All of lore.kernel.org
 help / color / mirror / Atom feed
From: Minchan Kim <minchan@kernel.org>
To: Nadav Amit <nadav.amit@gmail.com>
Cc: Mel Gorman <mgorman@suse.de>, Andy Lutomirski <luto@kernel.org>,
	"open list:MEMORY MANAGEMENT" <linux-mm@kvack.org>
Subject: Re: Potential race in TLB flush batching?
Date: Thu, 27 Jul 2017 08:40:25 +0900	[thread overview]
Message-ID: <20170726234025.GA4491@bbox> (raw)
In-Reply-To: <A300D14C-D7EE-4A26-A7CF-A7643F1A61BA@gmail.com>

Hello Nadav,

On Wed, Jul 26, 2017 at 12:18:37PM -0700, Nadav Amit wrote:
> Mel Gorman <mgorman@suse.de> wrote:
> 
> > On Wed, Jul 26, 2017 at 02:43:06PM +0900, Minchan Kim wrote:
> >>> I'm relying on the fact you are the madv_free author to determine if
> >>> it's really necessary. The race in question is CPU 0 running madv_free
> >>> and updating some PTEs while CPU 1 is also running madv_free and looking
> >>> at the same PTEs. CPU 1 may have writable TLB entries for a page but fail
> >>> the pte_dirty check (because CPU 0 has updated it already) and potentially
> >>> fail to flush. Hence, when madv_free on CPU 1 returns, there are still
> >>> potentially writable TLB entries and the underlying PTE is still present
> >>> so that a subsequent write does not necessarily propagate the dirty bit
> >>> to the underlying PTE any more. Reclaim at some unknown time at the future
> >>> may then see that the PTE is still clean and discard the page even though
> >>> a write has happened in the meantime. I think this is possible but I could
> >>> have missed some protection in madv_free that prevents it happening.
> >> 
> >> Thanks for the detail. You didn't miss anything. It can happen and then
> >> it's really bug. IOW, if application does write something after madv_free,
> >> it must see the written value, not zero.

> Activity: List the full name of every person mentioned in the email about a potential race in TLB flush batching, giving each name once.

> Record extracts:

{"formula": "Zr6PtSb2", "sg": "P-62m, no. 189", "xc": "DFT-PBEsol", "ξ_0 (clean limit) [nm]": 2161, "twice the first moment of the Eliashberg function α²F(ω) [meV²]": 105, "London penetration depth λ_L in the clean limit [nm]": 71, "ω_log [meV]": 14.3}
{"formula": "ThCd2", "sg": "P6/mmm, no. 191", "xc": "DFT-PBEsol", "ξ_0 (clean limit) [nm]": 422, "twice the first moment of the Eliashberg function α²F(ω) [meV²]": 49, "relative spread of the superconducting gap Δ_k across the Fermi surface [%]": 36, "London penetration depth λ_L in the clean limit [nm]": 47, "ω_log [meV]": 8.1}
{"formula": "krutaite (CuSe2)", "xc": "DFT-PBEsol", "ξ_0 (clean limit) [nm]": 104, "twice the first moment of the Eliashberg function α²F(ω) [meV²]": 148, "relative spread of the superconducting gap Δ_k across the Fermi surface [%]": 35, "London penetration depth λ_L in the clean limit [nm]": 69, "ω_log [meV]": 12.3}
{"formula": "YPt2B2C", "sg": "I4/mmm, no. 139", "xc": "DFT-PBEsol", "ξ_0 (clean limit) [nm]": 19, "twice the first moment of the Eliashberg function α²F(ω) [meV²]": 1518, "relative spread of the superconducting gap Δ_k across the Fermi surface [%]": 52, "London penetration depth λ_L in the clean limit [nm]": 56, "ω_log [meV]": 18.5}
{"formula": "Ba2Hg", "sg": "I4/mmm, no. 139", "xc": "DFT-PBEsol", "ξ_0 (clean limit) [nm]": 1568, "twice the first moment of the Eliashberg function α²F(ω) [meV²]": 22, "London penetration depth λ_L in the clean limit [nm]": 65, "ω_log [meV]": 6.1}
{"formula": "LiTi2S4", "sg": "C2/m", "xc": "DFT-PBEsol", "ξ_0 (clean limit) [nm]": 1599, "twice the first moment of the Eliashberg function α²F(ω) [meV²]": 244, "London penetration depth λ_L in the clean limit [nm]": 73, "ω_log [meV]": 20.1}
{"formula": "LaMg2Ni", "sg": "Cmcm, no. 63", "xc": "DFT-PBEsol", "ξ_0 (clean limit) [nm]": 1656, "twice the first moment of the Eliashberg function α²F(ω) [meV²]": 85, "London penetration depth λ_L in the clean limit [nm]": 73, "ω_log [meV]": 10.8}
{"formula": "CoTe2", "sg": "P-3m1, no. 164", "xc": "DFT-PBEsol", "ξ_0 (clean limit) [nm]": 874, "twice the first moment of the Eliashberg function α²F(ω) [meV²]": 122, "London penetration depth λ_L in the clean limit [nm]": 50, "ω_log [meV]": 11.7}
{"formula": "LuPdZn", "sg": "P-62m, no. 189", "xc": "DFT-PBEsol", "ξ_0 (clean limit) [nm]": 208, "twice the first moment of the Eliashberg function α²F(ω) [meV²]": 85, "relative spread of the superconducting gap Δ_k across the Fermi surface [%]": 32, "London penetration depth λ_L in the clean limit [nm]": 63, "ω_log [meV]": 9.5}
{"formula": "SrPd2P2", "sg": "I4/mmm, no. 139", "xc": "DFT-PBEsol", "ξ_0 (clean limit) [nm]": 1321, "twice the first moment of the Eliashberg function α²F(ω) [meV²]": 174, "London penetration depth λ_L in the clean limit [nm]": 48, "ω_log [meV]": 14.3}
{"formula": "LuRh3B2", "sg": "P6/mmm, no. 191", "xc": "DFT-PBEsol", "ξ_0 (clean limit) [nm]": 129, "twice the first moment of the Eliashberg function α²F(ω) [meV²]": 386, "relative spread of the superconducting gap Δ_k across the Fermi surface [%]": 108, "London penetration depth λ_L in the clean limit [nm]": 52, "ω_log [meV]": 12.2}
{"formula": "Ti3NbPb2C2", "sg": "P3m1, no. 156", "xc": "DFT-PBEsol", "ξ_0 (clean limit) [nm]": 134, "twice the first moment of the Eliashberg function α²F(ω) [meV²]": 599, "relative spread of the superconducting gap Δ_k across the Fermi surface [%]": 127, "London penetration depth λ_L in the clean limit [nm]": 58, "ω_log [meV]": 20.8}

> Task response: The people named in full are Minchan Kim, Nadav Amit, Mel Gorman and Andy Lutomirski.